Recently I brought to the top of the proverbial pile a so far unanswered question about an alleged golf course between Smallford and Hatfield.  Apart from being taken off the scent by the mis-naming of St Albans Road West as Hatfield Road, there did not appear to be anyone with further information.  Until, that is, a reader discovered a website devoted to former golf courses (Golf's Missing Links).

Great Nast Hyde.  Courtesy HALS
The brief text identified it as Nast Hyde Golf Club.  I guess the text originally came from a golfing yearbook of 1910. "...the opening of a new railway station about a mile from Hatfield, on 1st February.  The station had been built to serve a fine new residential site, and among other features will be an eighteen hole golf course.  In 1914 the Secretary was Colonel Schreiber and the professional E Gow.  An eighteen-hole undulating course on good turf, well drained on gravel soil. Subs for gents were £3.3.0 (£3.15) and for ladies £1.1.0 (£1.05).  Visitors' fees were 1/- (5p) at any time."

Very promising.  It seems from the above information that during the period  to 1914 the course was in development; hence the identification of nearby residents as workers on the golf course in the 1911 census.  The course, and the houses (of which very few now remain) were part of an attempted sale of land at Great Nast Hyde as early as 1889.  The manor house was also a working farm, separate from Little Nast Hyde Farm, and the estate included land on both sides of St Albans Road, including Beech Farm.

Golf course site circled.  Courtesy Google Maps
Eventually, over a decade, some thirty homes were erected, but it was clear that many more were anticipated.  By 1914, as soon as the golf course had opened, the dark clouds of war approached and large numbers of men volunteered or were later conscripted for military service, and were therefore lost to the local community and its trades.

 A further attempt to sell 441 acres of Nast Hyde Estate was made in 1925 by Foster & Cranfield London EC, including what had been the formative golf course, now clearly identified as 36 acres between Coopers Green Lane and St Albans Road West, immediately south of a block of woodland with shooting rights, known as Home Covert.  The 1925 estate sale brochure gave the option to re-open the former golf course, or to develop.  In the words of the brochure: "eminently suitable for the erection of medium-sized detached houses or bungalows, for which there is a great demand as very little building has been carried out in the district for some years past."  On the bulk of the land available north of St Albans Road, I think it is fair to say not a single additional house was built.  The intervention of aeronautical activity at this time is quite another story.
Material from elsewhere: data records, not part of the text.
Crystal, Space group, Functional, Remark, Result
LiNi₇, Fm3̄m, r2SCAN, without LO-TO splitting, top zone-centre optical mode 483 1/cm
ZnInAsSe, R3m, RPA@r²SCAN, -, ΔHf -0.56 eV atom⁻¹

Computed values

When a Ga atom (bonded to 4 O; 3.33 Å from the defect) at an O vacancy (charge 0; the missing O was bonded to 2 In, 1 Ga and 1 Zn; nearest metals Zn at 1.8 Å, Ga at 1.9 Å, In at 2.6 Å, In at 2.6 Å and Ga at 3.3 Å) in amorphous InGaZnO4 of low density (4.75 g/cm³) is calculated with r²SCAN (remark: not checked against measurements; a learned potential made the glass; with the core hole its sign may differ), the Ga 1s XPS binding energy shift (initial-state approximation) referenced to the mean of all Ga sites in the defect-free film is -0.21 eV and the initial-state Ga 1s core-level binding energy shift relative to the same atom in the defect-free structure is 0.03 eV.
Computed values

Within r2SCAN+rVV10, a free-standing (-111) slab of monoclinic (P21/c) HfO₂ with 6 cation layers (bare, doped with 2 N for O and 1 O vacancy per 44 Å² cell, dopants in the middle layers) (remark: not checked against measurements; the k-mesh can miss a band edge) is found to have an ionization potential (IP) at the face with the higher vacuum level of 6.86 eV, an ionization energy of the surface with the lower vacuum level of 6.56 eV, a χ (face with higher E_vac) of 3.75 eV, an electron affinity χ at the face with the lower vacuum level of 3.45 eV and a calculated energy band gap (counting any surface states) of 3.11 eV.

With PBEsol + Boltzmann transport with a constant mean free path, we obtain for post-perovskite IrNaO3 (r2SCAN-optimized geometry with lattice parameters a < c < b) (remark: not checked against measurements) a transverse orbital magnetoresistance Δρ/ρ (averaged over three axes, with field times mean free path at 100 T nm) of 1.0 %, a transverse orbital magnetoresistance Δρ/ρ (averaged over three axes, with field times mean free path at 1000 T nm) of 33 %, a longitudinal orbital magnetoresistance Δρ/ρ (averaged over three axes, with field times mean free path at 100 T nm) of 1.0 % and a longitudinal orbital magnetoresistance Δρ/ρ (averaged over three axes, with field times mean free path at 1000 T nm) of 23 %.
With HSE06 + Boltzmann transport with a constant mean free path, we obtain for antiperovskite TlSc3C (r2SCAN-optimized geometry) (remark: not checked against measurements; its Fermi surface is small, so slight doping could change this greatly) a transverse orbital magnetoresistance Δρ/ρ (averaged over three axes, with field times mean free path at 100 T nm) of 6.8 %, a transverse orbital magnetoresistance Δρ/ρ (averaged over three axes, with field times mean free path at 1000 T nm) of 260 %, a longitudinal orbital magnetoresistance Δρ/ρ (averaged over three axes, with field times mean free path at 100 T nm) of 1.6 % and a longitudinal orbital magnetoresistance Δρ/ρ (averaged over three axes, with field times mean free path at 1000 T nm) of 12 %.
With PBEsol + Boltzmann transport with a constant mean free path, we obtain for orthorhombic Ru2Lu3Ge3 (space group Cmcm, no. 63) (relaxed using the r2SCAN functional, a the shortest axis and c the longest) (remark: not checked against measurements) a transverse orbital magnetoresistance Δρ/ρ (averaged over three axes, with field times mean free path at 100 T nm) of 1.8 %, a transverse orbital magnetoresistance Δρ/ρ (averaged over three axes, with field times mean free path at 1000 T nm) of 41 %, a longitudinal orbital magnetoresistance Δρ/ρ (averaged over three axes, with field times mean free path at 100 T nm) of 0.66 % and a longitudinal orbital magnetoresistance Δρ/ρ (averaged over three axes, with field times mean free path at 1000 T nm) of 11 %.
Calculations on CsCl-type BeRh (r2SCAN-optimized geometry) with r2SCAN with spin–orbit coupling + Boltzmann transport with a constant mean free path (remark: not checked against measurements) yield a transverse orbital magnetoresistance Δρ/ρ (averaged over three axes, with field times mean free path at 100 T nm) of 0.21 %, a transverse orbital magnetoresistance Δρ/ρ (averaged over three axes, with field times mean free path at 1000 T nm) of 11 %, a longitudinal orbital magnetoresistance Δρ/ρ (averaged over three axes, with field times mean free path at 100 T nm) of 0.036 % and a longitudinal orbital magnetoresistance Δρ/ρ (averaged over three axes, with field times mean free path at 1000 T nm) of 1.5 %.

South of St Albans Road West it was a different story.  Although it took a further five years, two fields were developed as the Selwyn and Poplar estates, only part of the latter having been completed before the onset of the Second World War.  Oh, and the part of the 1927-built Barnet Bypass between the Roehyde Interchange and The Comet is on former Nast Hyde land purchased at the time.

Well, in spite of everything, the land which had just about become a golf course, is still undeveloped.  It is within the boundary of Ellenbrook Fields, the country park which has yet to be officially created – look forward to some gravel extraction first, maybe – so there may yet be the opportunity for a golf course, though perhaps not 18 holes.  It may even sport the title Nast Hyde Golf Course.  Speculation!